→ **WHAT YOU NEED TO DO**: Below are some entries. Repeat exactly the lines from the one with "A: The formation energy is -2.54 eV atom⁻¹." through the one with "Task: estimate the HSE06 hybrid DFT result for GaHgSbTe", and only those.

[Records from a data collection]
================

1. B2 FeAl, (110) surface, 6.1 Å film: GGA-PBE surface energy 2.01 J/m2
2. cubic SrF$_2$ in Fm$\bar{3}$m, #225, (311) surface, 10.4 Å film: PET-MAD-S 1.6 (machine-learned potential) surface energy 1.02 J/m2; vs expt.: SrF2 (fluorite, Fm-3m): surface energy = 0.42 J/m² (controlled cleavage)
3. tungsten ruthenium oxide (WRuO$_4$) in Cmmm, #65, (100) surface, 6.8 Å film: PET-MAD-S 1.6 (machine-learned potential) surface energy 1.36 J/m2
4. Y-Ga-Pb compound YGaPb in P$\bar{6}$2m, #189, (10$\bar{1}$0) surface, 6.6 Å film: LDA (remark: doubtful: it includes the strain energy of another functional's geometry) surface energy 1.00 J/m2
5. platinum palladium nickel silicide (PtPd$_3$Ni$_2$Si$_3$) in Amm2, #38, (010) surface, 15.8 Å film: MACE-MPA-0 (machine-learned potential) surface energy 1.70 J/m2
6. L10 NiCu, (101) surface, 6.0 Å film: LDA surface energy 2.13 J/m2
7. CoFe in Cmmm, (100) surface, 8.3 Å film: GGA-PBEsol surface energy 2.89 J/m2
8. ω-Ti, (0001) surface, 12.1 Å film: GGA-PBE surface energy 1.86 J/m2; vs expt.: Ti (P63/mmc): mean surface energy = 1.7 J/m²
9. Ga2AlAs3 in Imm2, (010) surface, 6.0 Å film: optB88-vdW (remark: doubtful: it includes the strain energy of another functional's geometry) surface energy 0.78 J/m2
10. lead tin antimonide (PbSnSb$_2$) in R3m, #160, (11$\bar{2}$0) surface, 8.3 Å film: GGA-PBEsol (remark: doubtful: it includes the strain energy of another functional's geometry) surface energy 0.35 J/m2
11. HfZr2TiN2 in Amm2, (010) surface, 3.8 Å film: vdW-DF-C09 (remark: doubtful: it includes the strain energy of another functional's geometry) surface energy 2.69 J/m2
12. ilmenite-type LiNbO3 in R-3, (0001) surface, 9.4 Å film: GGA-PBEsol surface energy 0.28 J/m2
13. Bi2Sb2Te5Se in Cm, (010) surface, 4.3 Å film: GGA-PBE surface energy 0.17 J/m2
14. alpha-La$_2$S$_3$, (010) surface, 8.2 Å film: MACE-MPA-0 (machine-learned potential) surface energy 0.79 J/m2
15. Ni-Fe compound NiFe in P4/nmm, #129, (100) surface, 6.2 Å film: GGA-PBE surface energy 2.34 J/m2
16. Ti-Ga-Al compound Ti$_2$GaAl in Pmmm, #47, (110) surface, 9.2 Å film: GGA-PBEsol surface energy 1.83 J/m2
17. FePtNi in P3m1, (11-20) surface, 4.0 Å film: GGA-PBEsol surface energy 2.37 J/m2
18. Fe-Pt compound FePt in R$\bar{3}$m, #166, (11$\bar{2}$0) surface, 8.1 Å film: PET-OMat-S (machine-learned potential) surface energy 2.11 J/m2
19. Co-Ni-Al compound CoNiAl$_2$ in P2$_1$, #4, (001) surface, 13.7 Å film: EAM (force field) surface energy 2.63 J/m2
20. indium aluminum antimonide (InAlSb$_2$) in R3m, #160, (11$\bar{2}$0) surface, 4.5 Å film: GGA-PBE surface energy 0.35 J/m2
21. manganese bismuth arsenide (Mn$_2$BiAs) in P$\bar{6}$m2, #187, (11$\bar{2}$0) surface, 3.8 Å film: MACE-MPA-0 (machine-learned potential) surface energy 0.54 J/m2
22. VGaC2 in P3m1, #156, (11-20) surface plane, 5.1 Å thick layer: GGA-PBEsol surface energy 1.51 J/m2
23. lithium zinc silicide (Li$_2$ZnSi$_3$) in P3m1, #156, (11$\bar{2}$0) surface, 6.1 Å film: PET-OMat-S (machine-learned potential) surface energy 0.80 J/m2
24. indium telluride (InTe) in C2/m, #12, (110) surface, 12.4 Å film: GGA-PBEsol surface energy 0.24 J/m2
25. Ag$_5$Cl$_3$Br$_2$ in Immm, #71, (100) surface, 5.9 Å film: SevenNet-0 (machine-learned potential) surface energy 0.26 J/m2
26. D022 VPd$_3$, (100) surface, 3.8 Å film: WC surface energy 2.15 J/m2
27. LiZnPS4 in I-4, (100) surface, 8.6 Å film: GGA-PBEsol surface energy 0.31 J/m2
28. lutetium scandium phosphide (LuScP$_2$) in P4/mmm, #123, (110) surface, 5.4 Å film: PET-MAD-S 1.6 (machine-learned potential) surface energy 0.89 J/m2
29. Ni$_2$GeSi in Pmn2$_1$, #31, (010) surface, 15.7 Å film: LDA (remark: doubtful: it includes the strain energy of another functional's geometry) surface energy 2.19 J/m2
30. Fe-Pt-Ni compound Fe$_2$Pt$_3$Ni in P2/m, #10, (001) surface, 13.2 Å film: SevenNet-0 (machine-learned potential) surface energy 1.30 J/m2
31. B27 TiSi, (001) surface, 9.9 Å film: GGA-PBE (remark: doubtful: it includes the strain energy of another functional's geometry) surface energy 2.42 J/m2
32. rocksalt NiO, (110) surface, 8.7 Å film: rigid-ion Morse (force field) surface energy 2.07 J/m2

Simulation summary

r2SCAN meta-GGA gives As<sub>2</sub>SnZn in R3m a lattice constant a of 4.153 Å and a lattice constant c of 20.33 Å.
r2SCAN meta-GGA gives FeB-type BTi a lattice constant a of 6.102 Å, a lattice constant b of 3.048 Å and a lattice constant c of 4.558 Å. As measured, it has a = 6.14, b = 3.06, c = 4.57 Å (polycrystal, Debye-Scherrer X-ray powder diffraction, on the paper's own axes).
DFT (PBEsol) predicts that a N atom occupying a Ge lattice site in ordered Si<sub>0.5</sub>Ge<sub>0.5</sub> in C2/m (-1% (11-20) biaxial strain ({110} of the parent cubic lattice), 5.56% N-doped) has a lattice constant a of 6.721 Å, a lattice constant b of 3.868 Å, a lattice constant c of 6.713 Å and a change in volume per atom of -1.839 %.
DFT (PBE) predicts that Ge<sub>3</sub>PbSi<sub>2</sub> in I-4m2 has a lattice constant a of 4.117 Å, a lattice constant c of 17.86 Å, a density of 5.279 g/cm³, a mean distance to the nearest neighbour of 2.501 Å and a shortest distance between two atoms of 2.457 Å.
DFT (PBE) predicts that marcasite FeTe<sub>2</sub> in Pnnm has a lattice constant a of 5.259 Å, a lattice constant b of 6.257 Å and a lattice constant c of 3.894 Å. Experimentally, it has a = 5.29, b = 6.27, c = 3.86 Å (on the paper's own axes).
r2SCAN meta-GGA predicts that a Zn atom occupying an Al lattice site (next to 9 Al and 3 Co) in Al<sub>10</sub>CoMo in R-3 (10% Zn substitution) has a lattice constant a of 4.851 Å, a lattice constant c of 25.69 Å, a mean distance from the doped site to its 12 nearest neighbours of 2.723 Å and a change in volume per atom of -1.064 %.
DFT (PBE) predicts that a Sn atom occupying a Ta lattice site in Li<sub>2</sub>NbO<sub>6</sub>Ta in R-3 (1-in-4 replacement) has a lattice constant a of 5.216 Å, a lattice constant c of 13.96 Å, a mean distance from the doped site to its 6 nearest neighbours of 2.073 Å and a change in volume per atom of 1.009 %.
DFT (PBEsol) predicts that a Bi atom occupying a Hf lattice site (4-fold site) in Hf<sub>2</sub>O<sub>8</sub>SiSn in I-4m2 (1-in-4 replacement) has a lattice constant a of 6.744 Å, a lattice constant c of 6.440 Å, a mean distance from the doped site to its 4 nearest neighbours of 2.151 Å and a change in volume per atom of 3.163 %.
DFT (PBE) predicts that a Sb atom occupying a Se lattice site in ordered MgS<sub>0.5</sub>Se<sub>0.5</sub> in P3m1 (1-in-9 replacement) has a lattice constant a of 4.152 Å, a lattice constant c of 6.780 Å, a mean distance from the doped site to its 4 nearest neighbours of 2.770 Å and a change in volume per atom of 1.614 %.
DFT (PBE) gives Cd<sub>2</sub>SnTe<sub>3</sub> in I4/mmm a lattice constant a of 4.384 Å, a lattice constant c of 18.54 Å, a density of 6.769 g/cm³, a mean distance to the nearest neighbour of 3.063 Å and a shortest distance between two atoms of 3.044 Å.
r2SCAN meta-GGA predicts that a Ge atom occupying a Si lattice site in ε-CoSi (1-in-16 replacement) has a lattice constant a of 4.396 Å, a mean distance from the doped site to its 13 nearest neighbours of 2.549 Å and a change in volume per atom of 0.816 %.
r2SCAN meta-GGA gives CN<sub>6</sub>Ti<sub>7</sub> in R-3m a lattice constant a of 3.002 Å and a lattice constant c of 51.48 Å.
DFT (PBEsol) predicts that PtPdNi2Ge4 in Pm has a lattice constant a of 5.477 Å, a lattice constant b of 3.555 Å, a lattice constant c of 5.998 Å, a density of 10.09 g/cm³, a mean distance to the nearest neighbour of 2.387 Å and a β of the conventional cell of 90.22 °.
DFT (PBE) predicts that Cu4Zn in I4/m has a lattice constant a of 5.800 Å and a lattice constant c of 3.686 Å.
DFT (PBEsol) gives ordered Mg<sub>0.5</sub>Zn<sub>0.5</sub>Se in P3m1 a lattice constant a of 4.086 Å, a lattice constant c of 6.711 Å, a density of 4.238 g/cm³, a mean distance to the nearest neighbour of 2.475 Å and a shortest distance between two atoms of 2.444 Å.
DFT (PBEsol) predicts that a Nb atom occupying a Mo lattice site in a sheet of ordered W<sub>0.5</sub>Mo<sub>0.5</sub>O<sub>2</sub> (1-in-6 replacement) has a lattice constant a of 2.818 Å, a lattice constant b of 4.882 Å, a height between the outermost atoms of 2.433 Å, a mean distance from the doped site to its 6 nearest neighbours of 2.069 Å and a change in area per atom of 1.100 %.
DFT (PBEsol) gives Ge3Si in Cm a lattice constant a of 13.17 Å, a lattice constant b of 3.978 Å and a lattice constant c of 11.23 Å.
DFT (PBEsol) predicts that an ultrathin sheet of C has a lattice constant a of 2.461 Å and a height between the outermost atoms of 0.000 Å.
DFT (PBEsol) predicts that a Mn atom occupying a Li lattice site (site 1 of 2) in Li<sub>4</sub>Nb<sub>3</sub>Ti in R-3m (-1% biaxial strain in the (111) plane, 1/16 doping) has a lattice constant a of 8.666 Å, a lattice constant c of 5.394 Å, a mean distance from the doped site to its 8 nearest neighbours of 2.607 Å and a change in volume per atom of -0.091 %.
DFT (PBE) predicts that Ag<sub>2</sub>Li<sub>7</sub>N<sub>3</sub> in R-3m has a lattice constant a of 6.338 Å, a lattice constant c of 12.22 Å, a density of 3.589 g/cm³, a mean distance to the nearest neighbour of 2.057 Å and a mean distance from Ag to its 2 nearest neighbours of 2.094 Å.
PBE+D3(BJ) gives MoS<sub>2</sub>Te<sub>2</sub>W in Pm a lattice constant a of 5.975 Å, a lattice constant b of 3.297 Å, a lattice constant c of 13.05 Å, a density of 7.789 g/cm³, a mean distance to the nearest neighbour of 2.521 Å and a β of the conventional cell of 96.29 °.
PBE+D3(BJ) gives a Te atom occupying a Se lattice site (site 2 of 4) in ordered W<sub>0.75</sub>Mo<sub>0.25</sub>Se<sub>2</sub> in Pmm2 (1-in-16 replacement) a lattice constant a of 3.289 Å, a lattice constant b of 12.85 Å, a lattice constant c of 5.698 Å, a mean distance from the doped site to its 3 nearest neighbours of 2.701 Å and a change in volume per atom of 1.508 %.
r2SCAN meta-GGA gives a N atom occupying a C lattice site (site 2 of 8) in ordered Sn<sub>0.125</sub>Si<sub>0.875</sub>C in Pm (12.5% N substitution) a lattice constant a of 5.441 Å, a lattice constant b of 3.129 Å, a lattice constant c of 10.20 Å, a mean distance from the doped site to its 4 nearest neighbours of 1.914 Å and a change in volume per atom of -1.121 %.
DFT-LDA predicts that a Cd atom occupying an In lattice site in corundum-type In<sub>2</sub>S<sub>3</sub> (1-in-12 replacement) has a lattice constant a of 6.515 Å, a lattice constant c of 17.54 Å, a mean distance from the doped site to its 6 nearest neighbours of 2.635 Å and a change in volume per atom of 0.106 %.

DFT results

Q: What does r2SCAN meta-GGA give for BaF6Si(331) [F-43m, cubic]?
A: The surface formation energy is 0.38 J/m^2.

Task: estimate the r2SCAN meta-GGA result for Bi3Ga5O12 [Ia-3d, cubic].
Answer: theoretical density 7.88 g/cm³, decomposition energy ΔEd (compound minus competing phases) 25 meV atom⁻¹ and cohesion energy 4.54 eV atom⁻¹

Q: What does r2SCAN+rVV10 give for O3RbV [Pbcm, orthorhombic]?
A: The formation energy is -2.57 eV atom⁻¹.

Q: What does r2SCAN meta-GGA give for Ag3AuCd(10-1) [P2_1/m, monoclinic]?
A: The electron work function is 4.17 eV.

Task: estimate the r2SCAN meta-GGA result for the (100) surface of Ti3InB [Pm-3m].
Answer: r2SCAN molecular adsorption energy of NH3 -1.11 eV

Task: estimate the r2SCAN meta-GGA result for a neutral O vacancy in BiInTeO6 [P-31c].
Answer: change in net magnetic moment per vacancy 0.00 μB

Q: What does r2SCAN meta-GGA give for Ni9Ge4B2 [I-42m]?
A: The magnetization M is 0.00 μB per atom.

Q: What does the study of adsorption in HSE06+D4 (starting from r2SCAN's structures) give for CaGa3Ir(110) [Pm-3m, cubic] (remark: on one of two sides that nearly tie)?
A: The E_ads(H) from HSE06+D4 is -0.69 eV and the HSE06+D4 adsorption energy difference (H minus S) is 1.62 eV.

Q: What does r2SCAN+rVV10 give for Ni5Se8(211) [F-43m, cubic] (NM calculation)?
A: The surface formation energy is 0.68 J/m^2.

Task: estimate the r2SCAN+rVV10 result for Sc2BC2 [I4/mmm].
Answer: shear modulus 79 GPa and modulus of elasticity 202 GPa

Task: estimate the HSE06 hybrid DFT result for aluminate sodalite Al6Cd4O12Te.
Answer: calculated minimum direct band gap 3.94 eV

Task: estimate the r2SCAN meta-GGA result for Hf2InMo [P4/mmm, tetragonal].
Answer: shear modulus 61 GPa and modulus of elasticity 158 GPa

Q: What does r2SCAN+rVV10 give for La5O2Zn2(011) [Ima2, orthorhombic]?
A: The surface formation energy is 0.97 J/m^2.

Q: What does r2SCAN meta-GGA give for Fe3Ni12Rh [P4/mmm, tetragonal]?
A: The magnetization M is 1.21 μB per atom.

Q: What does r2SCAN+U give for MgO6V3 [P1, triclinic]?
A: The formation energy is -2.54 eV atom⁻¹.

Task: estimate the r2SCAN meta-GGA result for the (211) surface of Pr2Zr2O7 [Fd-3m].
Answer: surface formation energy 1.83 J/m^2

Task: estimate the HSE06 hybrid DFT result for GaHgSbTe [R3m, rhombohedral].
Answer: calculated minimum direct band gap 0.15 eV, theoretical density 6.76 g/cm³ and decomposition energy ΔEd (compound minus competing phases) 11 meV atom⁻¹

Q: What does r2SCAN meta-GGA give for O64SbSc15Ta16 [C2, monoclinic]?
A: The theoretical density is 6.95 g/cm³, the decomposition energy ΔEd (compound minus competing phases) is 12 meV atom⁻¹ and the cohesion energy is 7.28 eV atom⁻¹.

Q: What does r2SCAN meta-GGA give for C24FN12Sc12Zr24 [R3, rhombohedral] (NM calculation)?
A: The theoretical density is 5.74 g/cm³, the cohesion energy is 7.06 eV atom⁻¹ and the density of states at the Fermi level is 0.108 per eV per atom.

Q: What does r2SCAN meta-GGA give for Pd2SbTb5 [I4/mcm, tetragonal] (remark: 4f moments left out)?
A: The magnetization M is 0.00 μB per atom.

As measured, Al3Mn (phase not stated) has a band gap of 0 eV (metallic, no gap).
Q: What does r2SCAN+DMFT at 600 K with a fixed double counting, paramagnetic give for Al3Mn [I4/mmm, tetragonal] (double counting: fixed, kelvin: 600)?
A: The DMFT gap in the paramagnetic phase is 0.0 eV and the largest equal-time local moment ⟨m_z²⟩^(1/2) from dynamical mean-field theory (DMFT) is 2.32 μB.

Task: estimate the r2SCAN+rVV10 result for Hf2CoIn [Fm-3m].
Answer: incompressibility 135 GPa

Q: What does the study of doping limits (r2SCAN+rVV10, against HSE06's band edges) give for ordered Mg0.25Hg0.75Se [P-43m, cubic]?
A: The n-type Fermi-level limit below EC is -0.57 eV and the p-type pinning energy relative to the VBM is 0.08 eV.

Task: estimate the r2SCAN meta-GGA result for LiAuGa [P63/mmc].
Answer: theoretical density 9.42 g/cm³, decomposition energy ΔEd (compound minus competing phases) -42 meV atom⁻¹, cohesion energy 3.11 eV atom⁻¹ and density of states at the Fermi level 0.27 per eV per atom

Task: estimate the r2SCAN+rVV10 result for In3La2Mg [Fmmm, orthorhombic].
Answer: calculated band-gap energy 0.00 eV

Q: What does r2SCAN+rVV10 give for SrMg2N2 [P-3m1]?
A: The formation energy is -0.93 eV atom⁻¹.

Q: What does r2SCAN+U give for CrO8Pt2Ta [Immm, orthorhombic]?
A: The calculated band-gap energy is 0.72 eV.

Task: estimate the r2SCAN meta-GGA result for Zn2Sn2As3P [C2].
Answer: magnetization M 0.00 μB per atom

Task: estimate the HSE06 hybrid DFT result for AlCuHg2Se4 [I-4, tetragonal].
Answer: average volume per atom 25.4 Å3/atom

In experiments on Ba4Mn3O10 (Cmce), the ordered moment is 2.23 μB (orthorhombic, zigzag chains of face-sharing trimers, powder, for Mn, neutron diffraction).
Task: estimate the r2SCAN+U result for Ba4Mn3O10 [Cmce, orthorhombic].
Answer: max. atomic moment 2.55 μB, magnetic polarization J 0.00 T and energy by which FM order is favored over the best competing order -20 meV per magnetic atom

Task: estimate the a search for surface states (r2SCAN) result for Sr3Si2As4 [C2/c].
Answer: calculated extent of unoccupied surface states into the band gap 0.00 eV, calculated energy by which filled surface states extend into the bandgap 0.00 eV and calculated combined extension of occupied and unoccupied surface states into the gap 0.00 eV

Task: estimate the r2SCAN meta-GGA result for Ag2MgSe4Sn [I-42m, tetragonal].
Answer: shear modulus 13 GPa and modulus of elasticity 36 GPa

================

→ **EXERCISE ANSWER**:
A: The formation energy is -2.54 eV atom⁻¹.

Task: estimate the r2SCAN meta-GGA result for the (211) surface of Pr2Zr2O7 [Fd-3m].
Answer: surface formation energy 1.83 J/m^2

Task: estimate the HSE06 hybrid DFT result for GaHgSbTe [R3m, rhombohedral].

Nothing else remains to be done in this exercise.